As Chelsea's players ignored a raging storm to gather in a huddle, the renewed hope that spread around Stamford Bridge was stretching to the rest of the Premier League.

The Blues had finally made league leaders Manchester City blink after 15 games - and every managerial rival hoping to detect vulnerability in Roberto Mancini's team gave thanks to Andre Villas-Boas.

The Portuguese declared Chelsea's pursuit of the title open for business once more following a 2-1 win that grafted his new philosophies on to old values of resilience and sheer bloody-mindedness after City had threatened to overwhelm his side.

And back in Manchester, Sir Alex Ferguson's world suddenly seems a much better place as Chelsea's victory keeps City's advantage over Manchester United at just two points.

Even those on the fringes of the race will have raised a smile.

lampsgetty595.jpgLampard is mobbed by his team-mates after scoring the winner. Photo: Getty

It was hardly a night to detect cracks in City's armour given they were magnificent for 25 minutes, but the arrival of fallibility in their league form presents a new challenge for Mancini's expensive and impressive squad.

City have gone out of the Champions League and suffered their first league loss in the last week. It's not a blip exactly, but a credible test of potential champions is how they respond to the first big disappointments.

Mancini was philosophical but frustrated, not just with officialdom but also the carelessness of City, who, as they did in the recent draw at Liverpool, toyed with their opponents in the early stages before losing control and conceding momentum.

It only cost City two points at Liverpool, but the price was more expensive at Stamford Bridge, although Mancini had a very good case for his post-match complaints about referee Mark Clattenburg.

With City leading 1-0 after Mario Balotelli's goal inside two minutes, David Silva appeared to be clearly upended by Jose Bosingwa. It wasn't a penalty, according to Clattenburg, who then failed to punish the Spaniard's spectacular fall. If not a penalty, then presumably a dive? Neither, apparently.

It was a decisive moment, an incident that heartened Chelsea and unsettled City. Against the run of play, Raul Meireles equalised and, after Gael Clichy's nightmare match was ended by a second yellow card, substitute Frank Lampard proved there was life in the old dog yet with a late penalty after the raised arms of Joleon Lescott blocked Daniel Sturridge's goal-bound shot.

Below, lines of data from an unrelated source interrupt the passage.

In3Na5O4 (Pmm2)

In3Na5O4 was built from In3Cu5O4 (Pm; itself made from Cu2O by substitution) by replacing Cu by Na.

The geometry is from PBE (VASP, 520 eV cutoff) under symmetry constraints. Values from the machine-learned potential SevenNet-l3i5 follow a separate relaxation.

Computing times, on virtual CPUs of a shared server
Method | k-points | One run
PBE (VASP) | 7×5×5 | 2.6 min on 2 CPUs
TPSS (VASP) | 7×5×5 | 6.6 min on 4 CPUs
SevenNet-l3i5 | n/a | under 1 s on 1 CPU
One run is the wall time to compute the 12-atom cell from scratch, at fixed geometry with those k-points, plus any analysis of its bands, orbitals and charges, which differs between methods.

An atom moved by 1.4 Å as the cell relaxed, so its bonds may not be those that it was built with. The cell's proportions changed by 96% as it relaxed. The density of states is a broadened average over interpolated bands, and can be 20% or more from the value at the Fermi level itself.

data_In3Na5O4
_symmetry_space_group_name_H-M 'Pmm2'
_symmetry_Int_Tables_number 25
_cell_length_a 3.524
_cell_length_b 7.839
_cell_length_c 8.157
_cell_angle_alpha 90
_cell_angle_beta 90
_cell_angle_gamma 90
loop_
_atom_site_label
_atom_site_fract_x
_atom_site_fract_y
_atom_site_fract_z
O1 0 0 0.4889
O2 0.5 0 0.0087
O3 0.5 0.5 0.1198
O4 0.5 0.5 0.5168
Na1 0.5 0.1889 0.4971
Na2 0 0 0.7843
Na3 0 0 0.1984
Na4 0 0.5 0.2946
In1 0.5 0.2879 0.9514
In2 0 0.5 0.6915

Property | PBE | SevenNet-l3i5
Formation energy (eV/atom) | −1.021 | −1.027
Volume per atom (Å³) | 18.78 | 18.56
Density of states within 0.4 eV of E_F (states/eV per atom) | 0.13 | n/a

It has no band gap in PBE, and the states at the Fermi level are mainly O p, In s and In p.

At 0 K, SevenNet-l3i5 finds it unstable, with imaginary vibration at the zone centre (down to 108i cm⁻¹).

Trigonal Ru3Rh4Co7 from first principles

The starting structure is that of Co (P6_3/mmc), with 2/7 of the Co replaced by Rh and 3/14 of the Co replaced by Ru in one ordered arrangement.

Method
We optimised the atoms and lattice with plane-wave PBEsol in our DFT code, keeping the symmetry. We then ran r2SCAN (VASP) and the hybrid HSE06 (our DFT code) on the result. For comparison we relaxed it with the machine-learned potential MACE-MPA-0.

Computing times, on virtual CPUs of a shared AMD EPYC server
Method | k-points | One run
PBEsol (our DFT code) | 15×15×1 | 81 s on 2 CPUs
r2SCAN (VASP) | 15×15×1 | not given
HSE06 (our DFT code) | 14×14×1 | 6.1 min on 16 CPUs
MACE-MPA-0 | n/a | under 1 s on 1 CPU
One run is the wall time to compute the 14-atom cell from scratch, at fixed geometry with those k-points, plus any analysis of its bands, orbitals and charges, which differs between methods.

HSE06 tends to make a metal's bands too wide and its moments too large, so a GGA is often nearer to measurement. The density of states is a broadened average over interpolated bands, and can be 20% or more from the value at the Fermi level itself. Bulk Ru3Rh4Co7 was computed with parallel spins. At its relaxed geometry under PBEsol, one antiparallel start ends within 15 meV per magnetic atom, so the true order is left open.

Structure
The crystal is trigonal (P3m1). Its primitive cell in extended XYZ format, in Å:
14
Lattice="2.6168 0 0 -1.3084 2.2662 0 0 0 28.554" pbc="T T T"
Co 0 1.511 1.003
Co 1.308 0.755 2.914
Co 1.308 0.755 11.367
Co 0 1.511 13.276
Co 1.308 0.755 15.176
Co 0 1.511 21.424
Co 1.308 0.755 27.66
Ru 0 1.511 9.361
Ru 0 1.511 17.18
Ru 1.308 0.755 23.412
Rh 0 1.511 4.959
Rh 1.308 0.755 7.21
Rh 1.308 0.755 19.352
Rh 0 1.511 25.585

Properties
Formation energy (eV/atom): PBEsol gives 0.091, MACE-MPA-0 gives 0.091
Bulk modulus (GPa): PBEsol gives 268, MACE-MPA-0 gives 241
Density of states within 0.4 eV of E_F (states/eV per atom): PBEsol gives 1.14, r2SCAN gives 0.99, HSE06 gives 0.58
Shear modulus (GPa): PBEsol gives 132, MACE-MPA-0 gives 121

Stability
At 0 K, PBEsol finds no imaginary vibration at the zone centre. In PBEsol it is unstable against its elements.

For Villas-Boas and Chelsea, it continued a run of results that have increased the 34-year-old Portuguese manager's authority, given him a greater measure of control, demonstrated his tactical flexibility and his willingness to fight his club's corner, even against those who have no wish to fight him for it.

Villas-Boas couches much of his analysis in coach's techno-speak, describing Chelsea's retreat from defending with a high line as "reaching the zone of comfort in the medium block" - but it has been the return of some of the basic, old-fashioned steel and dogged determination that has done much to help reinvigorate their season.

And they needed it on Monday to survive an opening spell from City that threatened to blow them away with the same force as the winds and rain that lashed west London throughout an enthralling encounter.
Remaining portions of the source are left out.